On July 20, the University of Michigan in Ann Arbor opened Mcity, a 32-acre simulated urban and suburban controlled environment, designed specifically to test the potential of connected and automated vehicle technologies.
The $6.5 million project comprises a five-mile stretch of roads, some of them up to five lanes. Mcity includes rearrangeable architecture such as buildings, streetlights, parked cars, traffic lights and stop signs, sidewalks, and other obstacles. Robotic pedestrians and mechanized bikes roam throughout Mcity.
The miniature city is developed and designed by the university’s two-year-old Interdisciplinary Mobility Transformation Center, a partnership of several automotive companies, the Michigan Department of Transportation, researchers from UM’s Transportation Research Institute, and its College of Engineering.

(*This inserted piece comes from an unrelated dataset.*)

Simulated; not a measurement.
{"formula": "BiSc(BO3)2", "space_group": "R-3", "property": "point defect", "of": {"defect": "Zr on Sc's site"}, "method": {"name": "r²SCAN supercell at one k-point, searched from several starting structures in PBEsol, corrected for its size, and set against HSE06's band edges", "program": "VASP 6.6.1, with our DFT code for the band edges and the permittivity, and pydefect 0.10.1 for the correction"}, "notes": ["Charges from +1 to −3 were calculated, in a supercell of 80 atoms whose images lie 9.9 Å apart. There, at one mean-value k-point, away from Γ, VASP relaxed 19 defect structures with PBEsol, and then, with r²SCAN, the best at each charge that the defect held. A relaxation stops, often at its first step in the second functional, once it is predicted to gain under 4 meV more in the first or 8 meV in the second, and that gain is counted. One that runs out of steps may have up to 50 meV left. The size correction (after Kumagai and Oba) uses a static permittivity of 19 to 22 by axis.", "The band edges are HSE06's, by our DFT code, 5.1 eV apart. Aligned by the mean electrostatic potential, HSE06's valence-band top lies 0.59 eV below r²SCAN's, and its conduction-band bottom 0.35 eV above r²SCAN's, whose gap is 4.18 eV with the supercell's settings. These values leave out spin–orbit coupling, which narrows the ground state's gap by 0.79 eV. Unless it is said below, a deep level stays put while those edges move, so its depth changes by that edge's shift.", "Each charge's spin was chosen at a k-point that splits degenerate levels, and in PBEsol unless another came close there, so a higher one may be the true one. Only the nearest neighbours are listed, so longer bonds may be left out.", "The remaining notes are on the crystal's structure and ground state.", "With spin–orbit coupling a gap in r²SCAN is usually too narrow, so it needn't be nearer the real one than the gap without."], "caution": "Some of these results are doubtful; see the notes after them.", "structure": {"cell": {"a": 4.949, "c": 16.133}, "sites": [["Bi", "3a", 0, 0, 0], ["Sc", "3b", 0, 0, 0.5], ["B", "6c", 0, 0, 0.2438], ["O", "18f", 0.0341, 0.2937, 0.2448]], "relaxed_in": "r²SCAN", "starting_structure": "a calculated one, made by putting other elements into a structure from the Materials Project or the Crystallography Open Database and relaxing it with the learned potential PET-OMat"}, "values": {"stable_charges": null, "transition_levels": null, "formation_energy_with_fermi_level_at_valence_band_top_eV": null, "formation_energy_with_fermi_level_in_mid_gap_eV": null}, "ground_state": {"method": "r²SCAN", "program": "our DFT code", "energy_above_hull_meV_per_atom": 0, "magnetic_order": "none"}, "notes_on_the_results": {"notes": ["The defect's levels aren't settled, since at a charge of −1 the whole cell rearranged. Started from the same rearrangement, the perfect supercell gains nothing that matters in PBEsol, so the rearrangement is the defect's own, and reaches too far for this cell.", "The study goes on without counting those runs of the defect, so none of the numbers below is settled. As the Fermi level rises through the gap, the defect's charge goes from +1 to 0, then −3. (+1/0) lies 4.11 eV above the valence-band top and 1.02 eV below the conduction-band bottom: its electron traps itself on a single Bi (one with 6 O neighbours). That comes from the closed shell's own orbital, counted from the band edge, which avoids the self-interaction that spreads such a carrier. This level moves with that edge, so HSE06's shift is no part of its depth. (0/−3) lies 4.25 eV above the valence-band top and 0.88 eV below the conduction-band bottom. It takes more than one electron at once (negative U), and there the charge −1 lies 0.83 eV higher and −2 lies 0.23 eV higher. A missing state could only deepen the donor level.", "At a charge of +1, it has 6 O at 2.09 Å, where Sc had 6 O at 2.11 Å. At a charge of −3, it has 6 O at 2.16 to 2.34 Å, where Sc had 6 O at 2.11 Å, and lies 0.5 Å off the site, and one O atom has moved 1.7 Å off its site. At a charge of 0 the defect has the trapped electron. 71% of its orbital is on one Bi, with 8% on one O nearby. The Bi's 6 bonds to O, of 2.33 to 2.47 Å, lengthen by between 0.02 and 0.42 Å.", "Formation energy, not settled: 0.49 eV with the Fermi level in mid-gap (−2.07 eV at the valence-band top and −0.60 eV at the conduction-band bottom), under the conditions of growth that favour the defect most, with chemical potentials, counted from the elements at 0 K, of −6.69 eV for Zr and −6.40 eV for Sc, in equilibrium with elemental Bi, solid Bi₃B₅O₁₂ from the Materials Project, solid ScBO₃ from the Materials Project and solid ZrO₂ from the Materials Project. Where the energy is below zero, the defect would form until it had moved the Fermi level.", "At a charge of −3 the defect can capture a hole from the valence-band top, which frees 4.02 eV. Its luminescence isn't settled, since its levels aren't, so these numbers are only for information. The atoms then move, by 5.1 amu^½ Å in mass-weighted distance, and give 0.75 eV to phonons, so the emission peaks at 3.27 eV. Of that relaxation, 0.31 eV is the correction for the cell's size, mostly for the ions' polarisation beyond it. The motion and its forces are only those within the cell. By the forces that set off that motion, the phonons' mean energy is 56 meV, and so the Huang–Rhys factor is 13. That makes the band 0.48 eV wide at half its height in the cold, and 0.54 eV at 300 K. The two states' parabolas cross 3.6 eV up, which is the classical barrier to capture without light. Any error in HSE06's gap passes into these energies. This capture is at the level (−2/−3), 4.02 eV above the valence-band top and 1.11 eV below the conduction-band bottom. That isn't among the levels above, since the state at a charge of −2 misses being stable by 0.23 eV where it comes nearest. In that state, with one unpaired electron and 65% of the atoms' spin on one Zr and one Bi, it has 6 O at 2.15 to 2.27 Å, where Sc had 6 O at 2.11 Å, and lies 0.4 Å off the site, and one O atom has moved 1.6 Å off its site.", "At a charge of −1, −2 and −3 at least one starting structure didn't settle, or rearranged the whole cell, and is left out. Where Zr has a partly filled d or f shell, its levels are less sure, since r²SCAN misplaces such a shell.", "These further numbers aren't settled. Another state at a charge of −1 isn't counted, since the whole cell rearranged. If it is counted, then by r²SCAN's own states, at +1, 0, −1, −2 and −3, without the trapped one, the uncounted state at a charge of −1 misses being stable by 0.26 eV.", "The remaining notes are on the crystal's structure and ground state.", "Without spin–orbit coupling, a wide gap in r²SCAN of an oxide of Bi is typically within about 10% of the measured edge of absorption."], "on_the_method": {"known_error": "Twenty donors' levels were 0.15 eV from measured ones on average, but the seven deeper than 0.1 eV were 0.4 off and the worst 1.4; formation energies were 0.5 eV off for Schottky and Frenkel pairs, nearly all in halides, and a like calculation of neutral oxygen vacancies was 0.8 eV off."}}, "run_times": {"this_property": ["Our DFT code, r²SCAN single point (10 atoms, 98 k-points): 6 s on 4 vCPUs (AMD EPYC).", "Our DFT code, HSE06 single point with band energies (10 atoms, 4×4×4 k-mesh, bands at 2 k-points): 20 s on 16 vCPUs (AMD EPYC).", "Our DFT code, r²SCAN single point with band energies (10 atoms, 196 k-points, bands at 4 k-points): 7 s on 4 vCPUs (AMD EPYC).", "Our DFT code, r²SCAN DFPT Γ-point phonons, permittivity and Born charges with their ground state (10 atoms, 98 k-points, further k-points of its own for the field's response): 19 s on 16 vCPUs (AMD EPYC).", "pydefect, finite-size charge corrections, 34 runs: 2 to 3 s each on 4 vCPUs, summing to 81 s.", "Its runs, timed or not, include those on the perfect crystal, and any on an element, but not those behind its hull of competing phases."]}}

“The initiative demonstrates the great potential in working with partners outside the University to address compelling issues of broad impact,” said UM’s president Mark Schlissel. NPR reports that 15 companies, which include Ford, GM, and Nissan, paid $1 million each to help build Mcity.
Companies like Google, Toyota, Uber, and Apple have been working on self-driving technologies that rely on GPS, radar and remote sensors known as LIDAR. So far the test results have been impressive, albeit in a limited sense. Experts anticipate that driverless streets and highways could be a common reality within the next 10 to 15 years. The real challenge, though, is getting driverless cars to react to and interact with how humans drive.
Google, which began its self-driving project in 2009, currently averages 10,000 autonomous miles per week on public streets. Over six years of testing through May 2015, its driverless vehicles had been involved in 12 minor accidents during more than 1.8 million miles of autonomous and manual driving combined. “Not once was the self-driving car the cause of the accident,” claims Google in a recent progress report. However, Google’s test cars rarely go beyond 25 miles per hour and so far have been limited to roads the car’s computers have already analyzed.
As the New York Times reported earlier this month, autonomous vehicles right now are programmed to drive overly cautiously, compared with humans’ typically aggressive driving habits. Autonomous cars “have to learn to be aggressive in the right amount, and the right amount depends on the culture,” Donald Norman, director of the Design Lab and the University of California, San Diego was quoted as saying.
Mcity, then, provides a testing ground for driverless cars in unpredictable conditions.
“There are many challenges ahead as automated vehicles are increasingly deployed on real roadways,” explains Peter Sweatman, director of the U-M Mobility Transformation Center. “Mcity is a safe, controlled and realistic environment where we are going to figure out how the incredible potential of connected and automated vehicles can be realized quickly, efficiently and safely.”
NPR quotes university researchers who are hoping to have 20 to 30 automated cars driving around Ann Arbor’s streets within the next six years.